11.03.2005

Kasey does an extreme sports version of the standard debate team trick of exaggerating and warping what someone has said in order to score points in opposition to a stance not actually being made. It's not that he's intentionally being dishonest, it's that he wants to get his argument over so badly that he's not responding to what I'm actually saying. He's projecting onto to my statements the position he wants to debate against. For instance he says:

"Drew seems to mean something other by this than simply that he does not appreciate the poem: he implies a quantifiable mechanical deficit on the poet's part (in another comment, he uses the word "ineptitude"). That is, he implies that Oliver literally doesn't have basis syntactic competence, that her metaphors are literally incoherent. Maybe he doesn't really mean this, but if that is the case, this is a perfect example of the way in which dissatisfaction with a poem's general raison d'etre can slide into a hazy use of craft-based terminology."

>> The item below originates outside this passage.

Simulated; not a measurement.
{"series": "recombinative desorption, as the site's atoms change (reaction: F* + H* → HF(g); crystal: Si; face: (001)-2×1; cover of the other sites: none; site: neighbouring atoms of two dimers in one row)", "what_changes": "the site's atoms", "about": "These values are gathered from the members' own records, and the series may have further members that aren't given here. A pair of members is compared in the methods that have both. The methods disagree on it if two put it in opposite orders, each by more than any stated margin, and it's otherwise too close to tell if one is within that margin. Signs are counted likewise. A percentage is null where the mean size is within the margin. Agreement between methods doesn't show that they're right.", "quantities": [{"quantity": "the barrier from the lowest earlier minimum on the surface to the saddle, in eV", "methods_and_checks": ["Plane-wave PAW DFT on slabs in the DFT code, with no zero-point terms. A learned potential proposed the structures, r²SCAN+rVV10 converged them, and any other method is a single point on those. This sort of step missed our check against measurements. Against 6 measured barriers to the desorption of H₂ from Si, Ge and diamond, and of HCl and HBr from Ge, with zero-point terms added and the lowest of our mechanisms for each, r²SCAN+rVV10 was off by 0.33 eV on average (15% of their mean size), and too high in 4. On the same structures the error was 0.34 eV (15%) in HSE06-D3(BJ), 0.43 eV (19%) in rev-vdW-DF2, 0.49 eV (21%) in RPBE. Of 8 differences over 0.3 eV between those cases, r²SCAN+rVV10 had the right sign in 8, and was off by 0.63 eV (39%) on average. Most of the references rest on desorption peaks with an assumed prefactor, and are uncertain by about 15%. The largest misses, on diamond, are each for one mechanism. For silicon's dihydrides the lower mechanism, in which both H leave one Si atom, was added after the other had missed by 0.65 eV (34%). RPBE has no dispersion term, so can put a state that dispersion binds, as it does a large adsorbed molecule, far too high. The methods' agreement is therefore also counted without it."], "members": [{"member": "at neighbouring atoms of two dimers in one row (Ge–F and Ge–H)", "note": "Its own record lists a doubt.", "r²SCAN+rVV10": 1.61, "HSE06-D3(BJ)": 1.63, "rev-vdW-DF2": 1.19, "RPBE": 1.29}, {"member": "at neighbouring atoms of two dimers in one row (Si–F and Si–H)", "r²SCAN+rVV10": 2.88, "HSE06-D3(BJ)": 2.77, "rev-vdW-DF2": 2.45, "RPBE": 2.52}], "agreement": {"margin": 0.03, "all methods but RPBE": {"on_each_member's_sign": {"agree": 2, "disagree": 0}, "on_each_pair's_order": {"agree": 1, "disagree": 0}}, "all methods": {"on_each_member's_sign": {"agree": 2, "disagree": 0}, "on_each_pair's_order": {"agree": 1, "disagree": 0}}, "HSE06-D3(BJ) against r²SCAN+rVV10": {"on_each_member's_sign": {"agree": 2, "disagree": 0}, "on_each_pair's_order": {"agree": 1, "disagree": 0}, "mean_difference": -0.045, "mean_absolute_difference_as_percent_of_the_mean_size": 2.9, "mean_absolute_difference_in_changes_between_members_as_percent_of_their_mean_size": 10.2}, "rev-vdW-DF2 against r²SCAN+rVV10": {"on_each_member's_sign": {"agree": 2, "disagree": 0}, "on_each_pair's_order": {"agree": 1, "disagree": 0}, "mean_difference": -0.425, "mean_absolute_difference_as_percent_of_the_mean_size": 18.9, "mean_absolute_difference_in_changes_between_members_as_percent_of_their_mean_size": 0.8}, "RPBE against r²SCAN+rVV10": {"on_each_member's_sign": {"agree": 2, "disagree": 0}, "on_each_pair's_order": {"agree": 1, "disagree": 0}, "mean_difference": -0.34, "mean_absolute_difference_as_percent_of_the_mean_size": 15.1, "mean_absolute_difference_in_changes_between_members_as_percent_of_their_mean_size": 3.1}}}, {"quantity": "the largest rise on the whole way from the reactants to the products, any desorption included, in eV", "methods_and_checks": ["Plane-wave PAW DFT on slabs in the DFT code, with no zero-point terms. A learned potential proposed the structures, r²SCAN+rVV10 converged them, and any other method is a single point on those. This sort of step missed our check against measurements. Against 6 measured barriers to the desorption of H₂ from Si, Ge and diamond, and of HCl and HBr from Ge, with zero-point terms added and the lowest of our mechanisms for each, r²SCAN+rVV10 was off by 0.33 eV on average (15% of their mean size), and too high in 4. On the same structures the error was 0.34 eV (15%) in HSE06-D3(BJ), 0.43 eV (19%) in rev-vdW-DF2, 0.49 eV (21%) in RPBE. Of 8 differences over 0.3 eV between those cases, r²SCAN+rVV10 had the right sign in 8, and was off by 0.63 eV (39%) on average. Most of the references rest on desorption peaks with an assumed prefactor, and are uncertain by about 15%. The largest misses, on diamond, are each for one mechanism. For silicon's dihydrides the lower mechanism, in which both H leave one Si atom, was added after the other had missed by 0.65 eV (34%). RPBE has no dispersion term, so can put a state that dispersion binds, as it does a large adsorbed molecule, far too high. The methods' agreement is therefore also counted without it."], "members": [{"member": "at neighbouring atoms of two dimers in one row (Ge–F and Ge–H)", "note": "Its own record lists a doubt.", "r²SCAN+rVV10": 1.61, "HSE06-D3(BJ)": 1.63, "rev-vdW-DF2": 1.19, "RPBE": 1.29}, {"member": "at neighbouring atoms of two dimers in one row (Si–F and Si–H)", "r²SCAN+rVV10": 3.01, "HSE06-D3(BJ)": 2.77, "rev-vdW-DF2": 2.52, "RPBE": 2.52}], "agreement": {"margin": 0.03, "all methods but RPBE": {"on_each_member's_sign": {"agree": 2, "disagree": 0}, "on_each_pair's_order": {"agree": 1, "disagree": 0}}, "all methods": {"on_each_member's_sign": {"agree": 2, "disagree": 0}, "on_each_pair's_order": {"agree": 1, "disagree": 0}}, "HSE06-D3(BJ) against r²SCAN+rVV10": {"on_each_member's_sign": {"agree": 2, "disagree": 0}, "on_each_pair's_order": {"agree": 1, "disagree": 0}, "mean_difference": -0.11, "mean_absolute_difference_as_percent_of_the_mean_size": 5.6, "mean_absolute_difference_in_changes_between_members_as_percent_of_their_mean_size": 18.6}, "rev-vdW-DF2 against r²SCAN+rVV10": {"on_each_member's_sign": {"agree": 2, "disagree": 0}, "on_each_pair's_order": {"agree": 1, "disagree": 0}, "mean_difference": -0.455, "mean_absolute_difference_as_percent_of_the_mean_size": 19.7, "mean_absolute_difference_in_changes_between_members_as_percent_of_their_mean_size": 5.0}, "RPBE against r²SCAN+rVV10": {"on_each_member's_sign": {"agree": 2, "disagree": 0}, "on_each_pair's_order": {"agree": 1, "disagree": 0}, "mean_difference": -0.405, "mean_absolute_difference_as_percent_of_the_mean_size": 17.5, "mean_absolute_difference_in_changes_between_members_as_percent_of_their_mean_size": 12.1}}}, {"quantity": "the reaction energy, in eV", "methods_and_checks": ["Plane-wave PAW DFT on slabs in the DFT code, with no zero-point terms. A learned potential proposed the structures, r²SCAN+rVV10 converged them, and any other method is a single point on those. This sort of step missed our check against measurements. Against 6 measured barriers to the desorption of H₂ from Si, Ge and diamond, and of HCl and HBr from Ge, with zero-point terms added and the lowest of our mechanisms for each, r²SCAN+rVV10 was off by 0.33 eV on average (15% of their mean size), and too high in 4. On the same structures the error was 0.34 eV (15%) in HSE06-D3(BJ), 0.43 eV (19%) in rev-vdW-DF2, 0.49 eV (21%) in RPBE. Of 8 differences over 0.3 eV between those cases, r²SCAN+rVV10 had the right sign in 8, and was off by 0.63 eV (39%) on average. Most of the references rest on desorption peaks with an assumed prefactor, and are uncertain by about 15%. The largest misses, on diamond, are each for one mechanism. For silicon's dihydrides the lower mechanism, in which both H leave one Si atom, was added after the other had missed by 0.65 eV (34%). RPBE has no dispersion term, so can put a state that dispersion binds, as it does a large adsorbed molecule, far too high. The methods' agreement is therefore also counted without it."], "members": [{"member": "at neighbouring atoms of two dimers in one row (Ge–F and Ge–H)", "note": "Its own record lists a doubt.", "r²SCAN+rVV10": 1.54, "HSE06-D3(BJ)": 1.3, "rev-vdW-DF2": 1.02, "RPBE": 0.79}, {"member": "at neighbouring atoms of two dimers in one row (Si–F and Si–H)", "r²SCAN+rVV10": 3.01, "HSE06-D3(BJ)": 2.73, "rev-vdW-DF2": 2.52, "RPBE": 2.25}], "agreement": {"margin": 0.03, "all methods but RPBE": {"on_each_member's_sign": {"agree": 2, "disagree": 0}, "on_each_pair's_order": {"agree": 1, "disagree": 0}}, "all methods": {"on_each_member's_sign": {"agree": 2, "disagree": 0}, "on_each_pair's_order": {"agree": 1, "disagree": 0}}, "HSE06-D3(BJ) against r²SCAN+rVV10": {"on_each_member's_sign": {"agree": 2, "disagree": 0}, "on_each_pair's_order": {"agree": 1, "disagree": 0}, "mean_difference": -0.26, "mean_absolute_difference_as_percent_of_the_mean_size": 11.4, "mean_absolute_difference_in_changes_between_members_as_percent_of_their_mean_size": 2.7}, "rev-vdW-DF2 against r²SCAN+rVV10": {"on_each_member's_sign": {"agree": 2, "disagree": 0}, "on_each_pair's_order": {"agree": 1, "disagree": 0}, "mean_difference": -0.505, "mean_absolute_difference_as_percent_of_the_mean_size": 22.2, "mean_absolute_difference_in_changes_between_members_as_percent_of_their_mean_size": 2.0}, "RPBE against r²SCAN+rVV10": {"on_each_member's_sign": {"agree": 2, "disagree": 0}, "on_each_pair's_order": {"agree": 1, "disagree": 0}, "mean_difference": -0.755, "mean_absolute_difference_as_percent_of_the_mean_size": 33.2, "mean_absolute_difference_in_changes_between_members_as_percent_of_their_mean_size": 0.7}}}]}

Clearly he knows he's on shaky ground here. In fact, I went to some lengths to make it clear that I was providing a subjective response to the poem. "So what am I feeling when I read this?" may have been a clue to this. "I see it as a kind of" usually indicates that the speaker is framing their position as a subjective opinion, not the statement of a provable, objective fact. Ditto "The poem seems like total BS to me." Later he backs off the obviously unworkable direct proposition that I'm positing my perceptions and opinions as objective facts, and he substitutes the weaker and vaguer point that some of my vocabulary was enough to imply this. Then we get this:

"First, he invokes the specter of bad craft by denouncing Oliver's supposedly awkward syntax and inert metaphors. Then he says that these defects are not actually indices of Oliver's craft ineptitude at all, but rather that her "attitude toward reality" and toward her own "role" as poet have somehow "resulted" in bad craft. But then isn't her craft the problem on one level after all?"

These solipsistic rhetorical switchbacks don't really address my point so it's hard to comment on them.

"My suspicion here is not that Drew has failed to give coherent expression to his idea, but--more radically--that there is no idea there to give expression to. When we dislike what we believe a poet or poem stands for, too often we convince ourselves that on that basis alone we may assert that the poet's "craft" is lacking."

There's no idea here for Kasey because, at this point, he's finally wriggled free from what I was saying and is peaking on the trip he had set out for from the beginning: this bit of preaching.